Some investors said the data undercut optimism about US job growth, and Federal Reserve Chairman Ben Bernanke said again that the US economy's recovery was relatively weak.
Yet a late-day surge suggested investors had second thoughts about the jobs report, which showed initial claims for state unemployment benefits fell 5,000 to a seasonally adjusted 359,000, the lowest level since April 2008.
Investors seeking to spruce up the release of their quarterly holdings also helped the major US stock indexes to rebound from losses of 1% or more.
Separately, a report on the Commerce Department's final estimate of gross domestic product showed that the economy expanded 3% in the fourth quarter, as expected.
"It's hard to take away the end-of-the-quarter price action. People are buying winning stocks, and the claims data, which was a bit shy of expectations, is still showing that we are at OK levels. That's enough to keep investors happy," said Nicolas Colas, chief market strategist at ConvergEx Group in New York.

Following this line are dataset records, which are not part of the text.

Relaxed structures from a DFT study of these cases:
- an O vacancy with added Cl near the interface of amorphous HfO2 on amorphous In2O3
- an O vacancy near the interface of amorphous HfO2 on amorphous In2O3

They can include metastable forms and reference structures, such as a clean host or a free molecule. Learned potentials proposed many of the starting structures, and made any amorphous part.

A periodic cell (ClHf40In52O157, charge +3), relaxed in r2SCAN:
250
Lattice="11 0 0 0 11 0 0 0 26.2338" pbc="T T T"
O 7.794 3.746 0.025
O 9.574 7.142 0.212
Hf 7.733 8.133 0.173
Hf 5.809 5.372 0.341
O 5.869 9.424 0.301
In 1.887 5.657 0.371
O 0.023 4.599 0.489
O 4.052 6.306 0.491
In 9.841 0.257 0.611
O 1.081 0.881 0.567
O 7.754 0.922 0.74
O 2.751 3.682 1.011
In 4.163 8.267 1.082
O 2.723 9.719 1.065
In 5.766 0.333 1.395
In 0.802 2.92 1.442
O 3.82 1.268 1.593
O 6.816 6.98 1.606
O 8.727 9.348 1.62
In 10.78 8.284 1.784
O 9.961 1.981 1.915
O 1.597 7.221 1.884
In 7.994 2.845 2.06
O 5.648 4.561 2.163
In 2.141 0.166 2.421
O 6.165 2.004 2.649
In 4.231 3.064 2.673
O 1.121 4.809 3.034
O 0.226 10.173 3.042
O 4.386 7.545 3.142
O 8.353 4.64 3.224
O 1.452 1.965 3.34
In 7.569 9.158 3.271
O 5.736 10.202 3.272
In 6.593 5.915 3.435
In 2.595 6.37 3.46
In 10.259 5.361 3.712
O 10.161 7.506 3.767
In 10.379 1.363 3.927
O 8.342 1.889 4.097
O 3.558 4.532 4.24
O 2.722 10.449 4.441
In 6.466 0.905 4.533
O 7.156 7.593 4.485
O 4.417 2.003 4.569
In 4.369 9.016 4.661
O 10.479 3.381 4.763
In 1.607 3.609 4.76
In 0.791 9.358 4.901
O 2.312 7.836 5.017
O 7.991 10.303 4.96
In 8.378 3.583 5.418
O 6.519 5.008 5.413
In 8.927 7.54 5.601
O 10.797 0.389 5.731
In 4.945 3.663 5.768
O 9.315 5.531 5.804
In 3.288 0.875 5.904
O 1.269 5.409 5.887
O 5.155 10.664 6.135
O 6.754 2.365 6.175
O 1.839 2.385 6.503
O 4.715 7.834 6.473
O 10.418 8.778 6.493
In 2.908 6.574 6.611
In 9.053 10.503 6.673
In 6.118 6.282 7.124
O 4.3 5.057 7.235
O 7.649 7.829 7.246
O 4.247 2.241 7.344
In 10.721 5.024 7.26
O 9.57 3.095 7.376
Cl 2.221 9.867 7.418
In 0.171 1.636 7.519
In 6.02 1.275 7.784
In 5.712 9.289 7.841
O 7.427 10.711 8.079
O 1.702 5.032 8.432
O 10.198 10.987 8.42
In 3.069 3.427 8.533
O 7.338 5.162 8.62
O 2.227 6.445 8.605
O 10.353 6.724 8.584
In 0.047 8.905 8.65
O 4.633 10.924 8.979
O 5.881 7.622 9.1
In 8.183 7.155 9.2
O 1.531 1.939 9.291
In 8.597 3.37 9.304
O 6.59 2.359 9.505
O 10.529 4.111 9.639
In 2.612 0.141 9.765
O 9.362 8.851 9.846
In 0.635 5.822 10.091
In 8.546 10.792 10.058
O 4.028 3.995 10.239
In 5.997 4.47 10.162
O 1.355 9.572 10.254
O 9.285 1.755 10.603
In 5.537 0.817 10.785
O 6.587 9.989 10.837
In 0.298 2.746 11.097
O 7.826 4.242 11.226
In 5.574 7.96 11.181
O 7.821 7.237 11.27
O 3.45 7.361 11.276
O 3.573 0.938 11.402
O 1.581 4.648 11.595
O 0.316 7.101 11.608
O 5.66 5.843 11.714
In 3.599 5.36 11.997
In 9.529 8.24 11.992
In 1.886 8.496 12.023
O 8.906 10.286 12.144
O 6.632 1.256 12.445
In 8.228 2.589 12.419
O 1.018 1.641 12.768
O 10.17 3.642 12.758
In 7.57 5.765 12.821
In 3.056 2.176 13.014
O 4.386 3.688 13.138
In 0.109 5.454 13.147
O 5.764 8.659 13.173
In 7.004 10.31 13.193
O 0.133 9.013 13.339
O 9.381 6.715 13.511
O 3.096 9.07 13.583
In 10.146 10.801 13.726
O 9.215 1.623 14.015
O 7.186 3.611 14.125
O 3.905 6.089 14.158
O 1.448 4.057 14.294
O 3.641 1.016 14.609
Hf 0.105 2.631 14.602
O 6.559 6.115 14.606
O 8.774 9.348 14.703
Hf 5.322 4.359 14.84
O 0.745 6.513 14.824
Hf 4.516 8.094 14.758
In 2.227 10.466 14.825
O 6.862 0.38 15.113
O 0.472 0.56 15.158
Hf 10.433 8.028 15.268
Hf 7.902 2.271 15.6
O 9.655 3.683 15.604
Hf 2.393 5.546 15.564
O 1.186 8.898 15.741
O 6.193 8.506 15.836
O 3.537 3.881 15.924
O 3.847 9.778 16.092
Hf 4.898 0.648 16.211
O 5.871 2.65 16.215
O 9.179 6.567 16.297
O 3.34 7.216 16.351
Hf 7.105 6.88 16.487
Hf 8.033 10.115 16.517
O 9.102 0.878 16.552
O 0.86 2.461 16.594
O 5.658 5.385 16.74
O 10.03 9.441 16.931
Hf 9.374 4.758 17.28
Hf 0.051 0.792 17.435
O 1.7 5.079 17.388
Hf 2.271 8.574 17.397
O 8.014 3.26 17.451
O 6.24 10.783 17.49
O 3.627 1.21 17.622
Hf 2.532 3.147 17.663
O 7.821 8.413 17.765
O 1.495 10.455 17.898
Hf 6.22 4.011 18.021
O 0.631 7.517 18.068
O 7.633 5.636 18.247
O 4.372 3.47 18.548
O 10.578 4.485 18.784
Hf 9.928 8.657 18.838
O 8.463 10.429 18.819
O 10.04 1.616 19.039
O 1.462 1.716 18.956
Hf 6.557 9.722 19.142
O 3.166 9.103 19.193
Hf 1.183 5.863 19.345
O 5.824 7.879 19.331
Hf 2.906 0.202 19.378
O 3.118 6.32 19.522
O 2.107 3.931 19.644
O 9.035 7.232 19.893
O 4.954 10.78 19.9
Hf 0.209 2.974 20.137
O 6.114 4.493 20.08
Hf 7.136 6.432 20.194
O 10.493 9.967 20.242
Hf 8.924 0.643 20.44
Hf 4.076 3.71 20.522
Hf 4.018 7.704 20.462
O 7.194 1.844 20.596
O 0.474 7.48 20.577
O 3.653 1.746 20.793
O 7.176 10.286 21.069
O 0.264 4.949 21.173
O 1.915 10.808 21.207
O 8.416 5.17 21.275
O 9.566 2.53 21.359
Hf 5.612 0.828 21.522
O 5.47 6.687 21.457
Hf 0.847 9.14 21.688
Hf 7.443 3.532 21.841
Hf 9.893 6.563 21.812
O 1.073 2.509 22.002
O 3.187 4.761 21.979
O 7.796 7.629 21.989
O 2.785 8.131 21.987
O 5.362 2.892 22.155
O 9.331 0.166 22.389
O 10.022 8.559 22.604
O 4.266 10.947 22.722
Hf 2.472 1.106 22.813
Hf 8.066 9.587 22.88
Hf 1.312 4.479 22.991
O 0.705 6.52 23.134
O 6.448 4.833 23.188
Hf 10.234 1.841 23.297
Hf 6.432 6.858 23.326
O 6.797 0.379 23.542
O 8.21 2.845 23.541
Hf 4.442 4.427 23.613
O 6.175 8.886 23.636
O 3 2.853 23.815
O 1.187 9.102 23.77
O 0.824 0.654 23.858
O 9.292 6.297 23.877
O 4.514 6.487 23.869
Hf 2.626 7.361 23.924
O 10.775 3.707 24.038
O 2.497 5.256 24.501
Hf 5.049 10.352 24.508
Hf 10.499 7.904 24.628
O 3.168 0.459 24.841
O 8.624 9.039 24.779
O 9.361 1.195 25.038
O 3.551 8.912 24.963
Hf 7.429 1.812 25.093
O 6.887 6.604 25.34
In 9.448 4.821 25.375
O 5.04 3.853 25.483
O 1.3 7.4 25.536
Hf 1.759 10.164 25.497
O 5.506 1.113 25.614
In 3.575 2.252 25.867
O 10.89 9.528 26.209

A periodic cell (ClHf40In52O157, charge +1), relaxed in HSE06:
250
Lattice="11 0 0 0 11 0 0 0 26.2338" pbc="T T T"
O 10.882 9.507 0.016
Hf 7.733 8.119 0.232
Hf 5.632 5.488 0.344
O 9.539 7.167 0.283
O 5.79 9.446 0.317
O 0.009 4.546 0.413
In 1.821 5.664 0.508
O 3.918 6.421 0.495
In 9.841 0.244 0.626
O 1.056 0.873 0.572
O 7.75 0.852 0.732
O 2.727 3.674 1.003
O 2.709 9.712 1.08
In 4.172 8.3 1.286
In 5.742 0.348 1.407
In 0.771 2.917 1.458
O 3.799 1.287 1.603
O 6.619 7.055 1.6
O 8.676 9.345 1.675
O 9.93 1.954 1.93
In 10.758 8.309 1.871
In 7.978 2.848 2.042
O 1.534 7.198 2.029
O 5.593 4.628 2.138
In 2.115 0.174 2.425
O 6.146 2.035 2.599
In 4.215 3.114 2.66
O 1.012 4.731 2.932
O 8.301 4.663 3.147
O 0.244 10.144 3.082
O 1.386 1.95 3.332
O 4.247 7.589 3.275
O 5.699 10.252 3.302
In 6.588 5.956 3.425
In 7.55 9.272 3.357
In 10.203 5.349 3.67
In 2.407 6.436 3.732
O 10.087 7.45 3.736
In 10.317 1.417 3.963
O 8.287 1.976 4.088
O 3.464 4.564 4.187
O 7.211 7.624 4.444
O 2.752 10.551 4.442
In 6.417 1.011 4.562
O 4.44 2.158 4.567
In 1.56 3.624 4.709
O 10.434 3.401 4.805
In 4.291 9.071 4.76
In 0.826 9.525 5.007
O 7.972 10.444 4.988
O 2.287 7.985 5.236
In 8.311 3.637 5.428
O 6.431 5.137 5.401
O 1.208 5.573 5.606
In 8.959 7.534 5.609
O 10.742 0.423 5.725
O 9.252 5.515 5.718
In 4.837 3.862 5.787
In 3.33 1.018 5.892
O 6.717 2.513 6.179
O 5.199 10.931 6.176
O 1.798 2.394 6.408
O 10.409 8.824 6.471
O 4.748 8.123 6.564
In 9.035 10.482 6.717
In 2.561 6.674 6.958
In 10.716 4.998 7.109
In 6.026 6.476 7.107
O 4.203 5.357 7.185
O 7.664 7.896 7.203
O 4.234 2.471 7.356
Cl 2.221 10.289 7.43
In 0.196 1.653 7.525
O 9.623 3.13 7.454
In 5.999 1.425 7.779
In 5.722 9.447 7.908
O 1.567 4.893 8.137
O 7.429 10.825 8.102
O 10.225 0.011 8.407
O 10.138 6.519 8.454
In 2.953 3.502 8.573
O 7.278 5.194 8.604
O 1.707 7.547 8.608
In 0.203 8.94 8.667
O 4.662 0.064 9.009
In 8.229 7.145 9.12
O 5.926 7.726 9.087
O 1.52 1.998 9.317
In 8.664 3.485 9.359
O 6.609 2.428 9.526
In 0.799 5.925 9.801
O 9.449 8.859 9.759
In 2.654 0.276 9.85
O 10.494 4.238 9.926
In 8.621 10.809 10.034
In 6.01 4.506 10.133
O 4.029 4.149 10.172
O 1.344 9.835 10.408
O 9.285 1.785 10.618
In 5.618 0.889 10.791
O 6.619 10.035 10.83
In 0.326 2.805 11.119
In 5.622 7.997 11.149
O 7.866 7.296 11.207
O 7.802 4.254 11.289
O 3.522 7.404 11.277
O 3.673 1.101 11.421
O 0.384 7.12 11.447
O 1.652 4.748 11.529
O 5.701 5.89 11.688
In 9.625 8.24 11.872
In 1.924 8.527 11.923
In 3.646 5.402 11.972
O 8.955 10.257 12.112
In 8.272 2.599 12.439
O 6.706 1.24 12.466
O 1.063 1.685 12.749
In 7.618 5.85 12.738
O 10.207 3.663 12.849
In 0.195 5.488 12.98
In 3.077 2.228 13.071
O 4.432 3.718 13.124
In 7.05 10.29 13.148
O 5.778 8.67 13.162
O 0.15 8.986 13.32
O 9.457 6.736 13.423
O 3.084 9.069 13.55
In 10.156 10.762 13.72
O 9.254 1.589 14.019
O 7.191 3.476 14.182
O 3.958 6.093 14.165
O 1.533 4.017 14.254
O 3.643 1.004 14.627
Hf 0.135 2.638 14.564
O 6.684 6.004 14.575
Hf 4.496 8.098 14.723
O 8.779 9.323 14.679
Hf 5.391 4.317 14.82
O 0.775 6.455 14.753
In 2.23 10.439 14.802
O 6.884 0.329 15.125
O 0.495 0.544 15.128
Hf 10.448 7.965 15.184
Hf 2.425 5.51 15.529
Hf 7.93 2.202 15.621
O 9.681 3.603 15.658
O 1.179 8.864 15.726
O 6.185 8.418 15.803
O 3.583 3.86 15.923
O 3.845 9.756 16.072
Hf 4.917 0.618 16.209
O 5.893 2.592 16.263
O 9.197 6.502 16.27
O 3.328 7.205 16.329
Hf 7.127 6.822 16.455
Hf 8.052 10.048 16.503
O 9.14 0.793 16.565
O 0.916 2.439 16.576
O 5.693 5.341 16.712
O 10.005 9.298 16.907
Hf 9.382 4.712 17.286
Hf 0.093 0.796 17.413
O 1.744 5.057 17.376
Hf 2.263 8.549 17.379
O 8.026 3.213 17.477
O 6.248 10.714 17.482
O 3.654 1.164 17.637
Hf 2.568 3.131 17.649
O 7.788 8.356 17.764
O 1.488 10.427 17.898
Hf 6.235 3.974 18.013
O 0.658 7.483 18.107
O 7.636 5.597 18.249
O 4.395 3.434 18.563
O 10.608 4.447 18.777
Hf 9.925 8.607 18.835
O 8.48 10.361 18.818
O 1.491 1.692 18.946
O 10.075 1.562 19.038
Hf 6.566 9.669 19.134
O 3.17 9.064 19.186
Hf 2.918 0.162 19.382
Hf 1.203 5.828 19.352
O 5.825 7.842 19.381
O 2.13 3.9 19.639
O 3.127 6.296 19.562
O 9.027 7.196 19.91
O 4.966 10.719 19.924
Hf 0.235 2.934 20.135
O 6.127 4.453 20.088
Hf 7.133 6.391 20.218
O 10.496 9.906 20.254
Hf 8.948 0.582 20.434
Hf 4.09 3.658 20.532
Hf 4.013 7.686 20.498
O 7.213 1.79 20.617
O 0.467 7.43 20.611
O 3.665 1.694 20.798
O 7.196 10.233 21.063
O 0.278 4.904 21.174
O 1.923 10.751 21.217
O 9.6 2.455 21.348
O 8.421 5.124 21.291
Hf 5.638 0.765 21.544
O 5.463 6.654 21.489
Hf 0.839 9.091 21.724
Hf 7.435 3.488 21.849
Hf 9.898 6.52 21.836
O 1.101 2.466 21.993
O 3.2 4.708 21.984
O 7.794 7.569 22.02
O 2.768 8.082 22.027
O 5.373 2.842 22.154
O 9.334 0.102 22.383
O 10.009 8.501 22.636
O 4.267 10.926 22.741
Hf 2.493 1.073 22.811
Hf 8.051 9.542 22.894
Hf 1.327 4.441 23.001
O 6.442 4.792 23.192
O 0.697 6.465 23.152
Hf 10.244 1.77 23.283
Hf 6.427 6.82 23.364
O 6.791 0.318 23.528
O 8.22 2.774 23.523
Hf 4.432 4.395 23.631
O 6.152 8.848 23.637
O 0.841 0.591 23.833
O 3.007 2.82 23.823
O 1.139 9.033 23.817
O 9.297 6.241 23.919
O 4.519 6.444 23.931
O 10.777 3.633 23.997
Hf 2.599 7.313 23.988
O 2.491 5.218 24.506
Hf 5.026 10.308 24.545
Hf 10.47 7.86 24.684
O 8.587 8.988 24.797
O 3.162 0.452 24.867
O 3.499 8.923 24.926
O 9.378 1.117 25.02
Hf 7.45 1.753 25.107
In 9.445 4.695 25.315
O 6.88 6.579 25.376
O 5.004 3.882 25.519
Hf 1.751 10.148 25.509
O 5.507 1.11 25.602
O 1.26 7.332 25.586
In 3.571 2.246 25.884
O 7.879 3.591 26.21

The Dow Jones industrial average closed up 19.61 points, or 0.15%, at 13,145.82. The Standard & Poor's 500 Index fell 2.26 points, or 0.16%, at 1,403.28. The Nasdaq Composite Index slid 9.60 points, or 0.31%, to 3,095.36.
Despite the S&P 500 posting a third day in a row of declines, the benchmark index is still up 2.8% in March and nearly 12% for the year, its best start since 1998.
Caterpillar Inc and Coca-Cola Co added the most to the Dow. Caterpillar rose 1.7% to $106.02, while Coke gained 1.6% to end at $73.81 after hitting a new 52-week high of $74.39 earlier in the session.
Earlier in the day, European shares extended declines amid continued growth concerns and as technical pressure weighed on several major indexes.
The FTSEurofirst 300 index of leading European shares closed down 1.2% to at 1,059.21, while the Euro STOXX 50 was down 1.8%.
US government debt prices rose, with benchmark yields hovering at two-week lows. Nagging jitters about the euro zone's fiscal woes and a perception that the Fed might consider more stimulus to help the US economy also revived bidding.
The benchmark 10-year US Treasury note was up 13/32 in price to yield 2.15%.
The euro slid against the dollar and the yen as investors, nervous about Spain's budget presentation on Friday, dumped the single currency amid persisting concerns about the euro zone's sovereign debt crisis.
The single currency has declined steadily in recent sessions after touching a near four-week high earlier this week on comments from Bernanke, who indicated supportive monetary policy will remain in place.
The dollar fell 0.5% to 82.43 yen, according to Reuters data. The euro tumbled 0.6% to 109.65 yen, and against the dollar, the single currency fell 0.1% to $1.3314.